Beloved fashion icon Carolyne Roehm shares lessons learned in her 34-year venture to turn cornfields into a floral landscape of orchards, formal gardens, and tranquil outdoor rooms.
“If I fancy a flower, I try to enjoy it in as many ways as I can.”
By Mona Moore
Style expert Carolyne Roehm relishes fond memories of gardening at her grandmother’s side. She spent long summer days with her hands in Missouri earth, digging up carrots, watering herbs, and avoiding thorns as she clipped fragrant roses. She created makeshift vases for zinnias and dahlias by trimming off the tops of milk cartons, and she ate tomatoes straight from the vine, savoring the taste of the soil and sun that formed them.
Grandmother Beaty provided daily lessons in the art of horticulture in what Carolyne lovingly refers to as her small Midwestern Eden. Those lessons continue to guide Carolyne’s gardening ventures. She still plants marigolds to ward off pests and fills her garden with the squash and asparagus she learned to cultivate so long ago.
She shares her gardening experiences—the good ones and the bad—in her latest book, At Home in the Garden, weaving her horticultural triumphs and tribulations through 300 lush pages of her seasonal photographs.
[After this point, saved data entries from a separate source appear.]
| Formula | System | Theory | Remark | Result |
|---|---|---|---|---|
| gaseous (CH3)2SiNSi(CH3)3 | - | ωB97M-V//ωB97X-D3(BJ) | not checked against measurements | adiabatic ionization energy 7.75 eV |
| gaseous (CH3)3CNCHCHNC(CH2)(CH3)2 | - | ωB97M-V//ωB97X-D3(BJ) | not checked against measurements | adiabatic ionization energy (the cation is rearranged) 4.47 eV |
| gaseous RuF(OH) | name: fluoro(hydroxo)ruthenium | r²SCAN-D4//ωB97X-D3(BJ) | not checked against measurements; a ground state's spin is unsure | adiabatic ionization energy 9.24 eV |
| gaseous CHBr3 | name: tribromomethane | r²SCAN-D4//ωB97X-D3(BJ) | not checked against measurements | adiabatic ionization energy (the cation is rearranged) 9.89 eV; adiabatic electron affinity 1.35 eV; anion vertical detachment energy 2.69 eV |
| gaseous Cp | name: cyclopentadienyl radical | ωB97M-V//ωB97X-D3(BJ) | - | adiabatic ionization energy 8.32 eV; adiabatic electron affinity 1.78 eV |
| gaseous SH(OiPr) | name: hydrido(isopropoxo)sulfur | r²SCAN-D4//ωB97X-D3(BJ) | not checked against measurements; the ion is at best metastable | adiabatic ionization energy 8.28 eV |
| gaseous GaF2(CO) | name: carbonyldifluorogallium | ωB97M-V//ωB97X-D3(BJ) | not checked against measurements | adiabatic ionization energy 8.16 eV |
| gaseous Ti(tBu)Cl3 | name: (tert-butyl)trichlorotitanium | PBE0-D3(BJ)//ωB97X-D3(BJ) | not checked against measurements; the ion is at best metastable | adiabatic ionization energy 8.32 eV |
| gaseous [ZnF2]2 | name: zinc difluoride dimer | r²SCAN-D4//ωB97X-D3(BJ) | not checked against measurements | adiabatic ionization energy (the cation is rearranged) 12.43 eV; vertical electron affinity 1.08 eV; adiabatic electron affinity (the anion is rearranged) 2.06 eV; anion vertical detachment energy (the anion is rearranged) 3.76 eV |
| gaseous CrO(OH) | name: hydroxooxochromium | ωB97M-V//ωB97X-D3(BJ) | not checked against measurements | adiabatic ionization energy 8.75 eV; vertical electron affinity 0.91 eV; adiabatic electron affinity 1.19 eV |
| gaseous AlBr2 | name: aluminium dibromide | PBE0-D3(BJ)//ωB97X-D3(BJ) | - | adiabatic ionization energy 7.66 eV |
| gaseous Si(CF3)4 | name: tetrakis(trifluoromethyl)silane | PBE0-D3(BJ)//ωB97X-D3(BJ) | not checked against measurements; the ion is at best metastable | adiabatic ionization energy 11.37 eV |
| gaseous GeI2 | name: diiodogermylene | ωB97M-V//ωB97X-D3(BJ) | not checked against measurements | adiabatic ionization energy 8.98 eV; adiabatic electron affinity 1.90 eV |
| gaseous MnI2 | name: manganese diiodide | B2GP-PLYP-D3(BJ)//ωB97X-D3(BJ) | not checked against measurements | adiabatic ionization energy 9.46 eV |
| gaseous InCl(OiPr) | name: chloro(isopropoxo)indium | ωB97M-V//ωB97X-D3(BJ) | not checked against measurements; the ion is at best metastable | adiabatic ionization energy 7.46 eV |
| gaseous Co(EtCp)2 | name: bis(ethylcyclopentadienyl)cobalt | B2GP-PLYP-D3(BJ)//ωB97X-D3(BJ) | this method's mean absolute error is over its lab check's limit; the double hybrid and the other functionals disagree | adiabatic ionization energy 4.07 eV |
| gaseous NiF(dmamp) | name: (1-dimethylamino-2-methyl-2-propoxo)fluoronickel | B2GP-PLYP-D3(BJ)//ωB97X-D3(BJ) | not checked against measurements; spin-contaminated | adiabatic ionization energy 8.90 eV |
| gaseous MnMe(CO)3 | name: tricarbonyl(methyl)manganese | ωB97M-V//ωB97X-D3(BJ) | not checked against measurements; far from the other functionals; a ground state's spin is unsure | adiabatic ionization energy 6.37 eV |
| gaseous Ge2H6 | name: digermane | ωB97M-V//ωB97X-D3(BJ) | not checked against measurements | adiabatic ionization energy 9.24 eV |
| gaseous RhF3 | name: rhodium trifluoride | PBE0-D3(BJ)//ωB97X-D3(BJ) | not checked against measurements; a ground state's spin is unsure | adiabatic ionization energy 11.52 eV; adiabatic electron affinity 3.38 eV; anion vertical detachment energy 3.82 eV |
| gaseous RhMe2 | name: dimethylrhodium | r²SCAN-D4//ωB97X-D3(BJ) | not checked against measurements; a ground state's spin is unsure | adiabatic ionization energy 7.83 eV |
| gaseous RuOF2 | name: difluorooxoruthenium | r²SCAN-D4//ωB97X-D3(BJ) | not checked against measurements; a ground state's spin is unsure | adiabatic ionization energy 10.18 eV |
| gaseous Rh(NO) | name: nitrosylrhodium | CCSD(T)//ωB97X-D3(BJ) | not checked against measurements; spin-contaminated | adiabatic ionization energy 8.17 eV; vertical electron affinity 0.81 eV |
| gaseous GeMe(tBu) | name: (tert-butyl)(methyl)germanium | ωB97M-V//ωB97X-D3(BJ) | not checked against measurements | adiabatic ionization energy 7.39 eV |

Time spent in gardens feeds Carolyne’s creative soul, offering her a sense of well-being and sufficiency. She finds inspiration in the way the sun dances through a field of flowers and the patterns fallen leaves make on the roof of her glasshouse. “When I look at a beautiful poppy, I instantly see pleated silk taffeta fabric.”
Carolyne put her gardening on hold as she rose through the world of fashion, but soon found that the two passions had plenty in common.
“I designed clothes for 22 years, and gardening is so similar to fashion. Basically, you’re dealing with texture, line, and color. You’re creating something visually,” she says.
Much of At Home in the Garden covers Carolyne’s 59-acre countryside retreat, Weatherstone. She bought the property with the intention of working the farmland and watching it flourish. Over the years, Carolyne photographed her progress, turning cornfields into ponds and fashioning orchards and gardens from an unyielding landscape. Other improvements included building her beloved studio library, a space to store her collection of gardening and design books, to sketch, and to plan her garden projects. The studio became a tranquil place where she could immerse herself in learning what thrived in her neck of the woods.
At the first sign of spring, Carolyne opens all her windows, takes picnics along her ponds, and plans lavish dinner parties on her veranda. “If you like to entertain—and believe me, I do—the garden invests even the simplest get-together with a wonderful sense of occasion,” she says.
Carolyne says she gets strength and nourishment from nature and the time she spends in her gardens. Her book will offer readers the same. “Whether it’s a little terrace, a small yard, or a lawn, hopefully this will inspire them,” she says. “[Gardening] is such a wonderful way to self-express.”